EXERCISE INSTRUCTIONS> The lines to repeat are those below from the one containing "WMnSr2O6 (Fm-3m, No." down to the one containing "alpha-trisilicon tetranitride, -3.6%", both included; reproduce them exactly and nothing else.

[Collected data]
::::::::
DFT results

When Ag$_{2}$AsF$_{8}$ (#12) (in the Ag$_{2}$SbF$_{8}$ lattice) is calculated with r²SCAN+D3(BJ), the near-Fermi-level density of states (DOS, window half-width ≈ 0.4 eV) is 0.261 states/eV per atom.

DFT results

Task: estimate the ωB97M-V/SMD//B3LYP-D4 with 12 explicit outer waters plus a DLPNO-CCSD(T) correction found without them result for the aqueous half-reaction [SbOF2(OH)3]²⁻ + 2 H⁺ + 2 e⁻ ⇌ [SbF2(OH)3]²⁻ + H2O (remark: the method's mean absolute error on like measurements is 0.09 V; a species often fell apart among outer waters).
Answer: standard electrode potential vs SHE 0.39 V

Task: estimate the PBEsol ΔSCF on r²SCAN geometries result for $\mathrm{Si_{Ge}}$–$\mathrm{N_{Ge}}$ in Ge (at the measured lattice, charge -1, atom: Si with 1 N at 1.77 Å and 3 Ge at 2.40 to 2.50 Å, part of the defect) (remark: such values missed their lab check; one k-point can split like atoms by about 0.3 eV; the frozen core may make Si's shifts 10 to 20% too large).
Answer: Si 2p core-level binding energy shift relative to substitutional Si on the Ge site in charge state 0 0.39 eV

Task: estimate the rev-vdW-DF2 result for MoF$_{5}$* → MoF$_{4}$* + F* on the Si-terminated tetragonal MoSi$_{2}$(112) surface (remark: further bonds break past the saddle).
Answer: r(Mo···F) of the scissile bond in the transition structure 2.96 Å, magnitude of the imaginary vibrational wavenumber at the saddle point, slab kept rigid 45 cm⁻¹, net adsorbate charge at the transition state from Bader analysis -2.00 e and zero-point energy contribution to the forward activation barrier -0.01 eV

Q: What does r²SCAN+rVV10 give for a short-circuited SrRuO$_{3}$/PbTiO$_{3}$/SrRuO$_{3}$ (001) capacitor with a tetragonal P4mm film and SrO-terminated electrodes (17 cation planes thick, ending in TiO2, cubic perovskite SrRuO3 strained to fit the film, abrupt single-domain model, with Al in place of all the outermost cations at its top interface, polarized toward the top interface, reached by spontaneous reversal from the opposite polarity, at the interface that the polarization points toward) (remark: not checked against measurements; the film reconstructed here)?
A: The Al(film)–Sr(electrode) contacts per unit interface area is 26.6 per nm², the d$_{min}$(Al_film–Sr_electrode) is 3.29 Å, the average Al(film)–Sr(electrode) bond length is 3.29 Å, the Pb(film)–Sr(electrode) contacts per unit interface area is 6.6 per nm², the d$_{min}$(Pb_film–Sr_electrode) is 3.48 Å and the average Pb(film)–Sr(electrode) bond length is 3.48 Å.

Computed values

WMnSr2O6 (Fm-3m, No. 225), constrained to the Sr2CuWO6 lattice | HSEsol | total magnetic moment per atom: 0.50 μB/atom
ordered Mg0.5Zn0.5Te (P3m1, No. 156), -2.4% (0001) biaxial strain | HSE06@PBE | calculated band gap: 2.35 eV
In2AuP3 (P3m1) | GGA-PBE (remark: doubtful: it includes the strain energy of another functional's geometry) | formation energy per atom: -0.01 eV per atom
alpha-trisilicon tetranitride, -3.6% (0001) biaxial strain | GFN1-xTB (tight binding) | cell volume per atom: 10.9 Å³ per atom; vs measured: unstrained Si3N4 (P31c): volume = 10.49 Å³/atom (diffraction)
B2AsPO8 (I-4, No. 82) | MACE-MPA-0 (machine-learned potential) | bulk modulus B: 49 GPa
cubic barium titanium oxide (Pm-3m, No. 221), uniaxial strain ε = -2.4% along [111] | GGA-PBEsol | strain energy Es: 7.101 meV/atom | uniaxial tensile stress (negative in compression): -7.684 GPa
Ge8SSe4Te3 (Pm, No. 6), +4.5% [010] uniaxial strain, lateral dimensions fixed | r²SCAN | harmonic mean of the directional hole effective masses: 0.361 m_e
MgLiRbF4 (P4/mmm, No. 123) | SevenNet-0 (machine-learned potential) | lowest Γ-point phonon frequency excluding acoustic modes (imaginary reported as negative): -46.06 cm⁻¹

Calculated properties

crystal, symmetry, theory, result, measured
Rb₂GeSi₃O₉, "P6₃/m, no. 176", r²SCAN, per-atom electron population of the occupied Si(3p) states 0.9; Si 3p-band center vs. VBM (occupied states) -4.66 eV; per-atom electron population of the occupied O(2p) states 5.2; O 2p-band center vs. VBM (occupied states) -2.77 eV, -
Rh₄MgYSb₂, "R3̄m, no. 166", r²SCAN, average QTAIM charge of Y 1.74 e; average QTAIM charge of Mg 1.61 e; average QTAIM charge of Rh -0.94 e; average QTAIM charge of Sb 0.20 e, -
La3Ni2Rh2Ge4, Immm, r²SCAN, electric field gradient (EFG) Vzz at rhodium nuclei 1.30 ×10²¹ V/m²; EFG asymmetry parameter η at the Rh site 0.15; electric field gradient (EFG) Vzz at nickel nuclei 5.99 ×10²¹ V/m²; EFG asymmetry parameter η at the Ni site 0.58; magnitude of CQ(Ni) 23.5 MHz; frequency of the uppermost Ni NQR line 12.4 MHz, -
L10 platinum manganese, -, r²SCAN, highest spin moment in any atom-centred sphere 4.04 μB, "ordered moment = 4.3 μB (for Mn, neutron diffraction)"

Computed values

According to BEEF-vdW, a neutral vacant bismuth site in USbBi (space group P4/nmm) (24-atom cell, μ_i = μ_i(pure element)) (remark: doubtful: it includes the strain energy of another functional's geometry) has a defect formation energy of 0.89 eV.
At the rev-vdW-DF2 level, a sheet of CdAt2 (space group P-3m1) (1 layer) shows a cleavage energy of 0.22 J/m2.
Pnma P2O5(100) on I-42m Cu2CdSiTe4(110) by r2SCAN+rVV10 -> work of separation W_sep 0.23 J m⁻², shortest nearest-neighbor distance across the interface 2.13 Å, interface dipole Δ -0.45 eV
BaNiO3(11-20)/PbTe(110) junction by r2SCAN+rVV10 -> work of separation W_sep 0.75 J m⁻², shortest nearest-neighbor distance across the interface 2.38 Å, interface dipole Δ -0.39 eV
::::::::
EXERCISE RESPONSE>
WMnSr2O6 (Fm-3m, No. 225), constrained to the Sr2CuWO6 lattice | HSEsol | total magnetic moment per atom: 0.50 μB/atom
ordered Mg0.5Zn0.5Te (P3m1, No. 156), -2.4% (0001) biaxial strain | HSE06@PBE | calculated band gap: 2.35 eV
In2AuP3 (P3m1) | GGA-PBE (remark: doubtful: it includes the strain energy of another functional's geometry) | formation energy per atom: -0.01 eV per atom
alpha-trisilicon tetranitride, -3.6% (0001) biaxial strain | GFN1-xTB (tight binding) | cell volume per atom: 10.9 Å³ per atom; vs measured: unstrained Si3N4 (P31c): volume = 10.49 Å³/atom (diffraction)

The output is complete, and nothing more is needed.